NAPOLEON I, Emperor of France. Letter signed ("Napoleon," with flourish) as Emperor, to Minister of Finance François-Nicolas Mollien, Paris, 15 February 1806. 1½ pages, 4to, 225 x 185 mm. (9 x 7¼ in.), very light and scattered spotting at margins, otherwise in very good condition, in French.
3O MILLION LIVRES IN BULLION: NAPOLEON AND THE FINANCIAL ASPECTS OF WAR-MAKING
A highly unusual letter demonstrating Napoleon's personal control of the movement of the enormous capital in bullion needed to finance his campaigns. Less than two months after the key defeat of the Russians and Austrians in the Battle of Austerlitz, Napoleon sends urgent instructions to his Finance Minister for the disposition of funds and bullion for the Army and the Treasury. "You have 11 million at Strassburg in the account of the Grande Armée's paymaster. 10 more are coming from Strassburg on February 28, which are the 10 million from the Vienna tax.
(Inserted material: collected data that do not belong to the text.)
First-principles data

When SrBi$_{2}$F$_{11}$ [#72] is calculated with r²SCAN, the minimum bismuth–fluorine bond distance d$_{min}$ is 2.06 Å and the minimum strontium–fluorine bond distance d$_{min}$ is 2.49 Å.
When WCoP [Pnma] is calculated with r²SCAN, the minimum cobalt–phosphorus bond distance d$_{min}$ is 2.16 Å and the minimum tungsten–phosphorus bond distance d$_{min}$ is 2.36 Å.
When VMoO5 [P4/n] is calculated with r2SCAN+U+rVV10, the minimum vanadium–oxygen bond distance d$_{min}$ is 1.61 Å and the minimum molybdenum–oxygen bond distance d$_{min}$ is 1.76 Å.
We ran r²SCAN on Rb$_{2}$Os$_{3}$O$_{5}$Cl$_{7}$ [#15] and found that its minimum osmium–oxygen bond distance d$_{min}$ is 1.84 Å, its minimum osmium–chlorine bond distance d$_{min}$ is 2.37 Å and its minimum rubidium–chlorine bond distance d$_{min}$ is 3.15 Å.
We ran r²SCAN on chromium nitride [#63] and found that its minimum chromium–nitrogen bond distance d$_{min}$ is 2.06 Å.
We ran r²SCAN on YCuOSe [#129] and found that its minimum yttrium–oxygen bond distance d$_{min}$ is 2.23 Å and its minimum copper–selenium bond distance d$_{min}$ is 2.50 Å.
We ran r2SCAN+rVV10 on CaCe$_{2}$Br$_{6}$ [#12] and found that its minimum calcium–bromine bond distance d$_{min}$ is 2.88 Å and its minimum cerium–bromine bond distance d$_{min}$ is 3.02 Å.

During the same period 3 million more are supposed to arrive from Augsburg, 3 from Frankfurt, and 2 million more from the taxes levied on the latter city; this makes a total of 18 million that the sinking-fund ('caisse d'amortissement') will have for the Rhine, which together with the 11 million in the Treasury will total 30 [sic] million...Here are my plans: negotiate with the caisse d'amortissememt and get them to deposit in the Treasury the 18 million that they have coming from the Rhine; give them in exchange whatever bonds you need to...Write without delay to have the 6 million from Ausgsburg and Frankfurt directed to Mainz and Strassburg; the 10 million in silver sent from Vienna will be arriving in Strassburg in 80 carriages: give orders to have 6 million of this kept in Strassburg and converted into currency, and have the rest, along with the ingots coming from Augsburg and Frankfurt, transported to Paris and sent to the Mint. Write immediately to Strassburg by courier to have the Army paymaster send everything in his account to Paris, except for 3 million which he should keep to cover the account. Take measures to have this money invested, but keep aside 9 million which I will need in March to pay the Army upon its return...It might also be useful to send a few ingots to Lyon, as much for the good of the city as to give some business to its Mint...".
After a summer's respite, Napoleon, at the head of the Grande Armée, launched his campaign against the Prussians which climaxed at Jena-Auerstadt on 6 October 1806.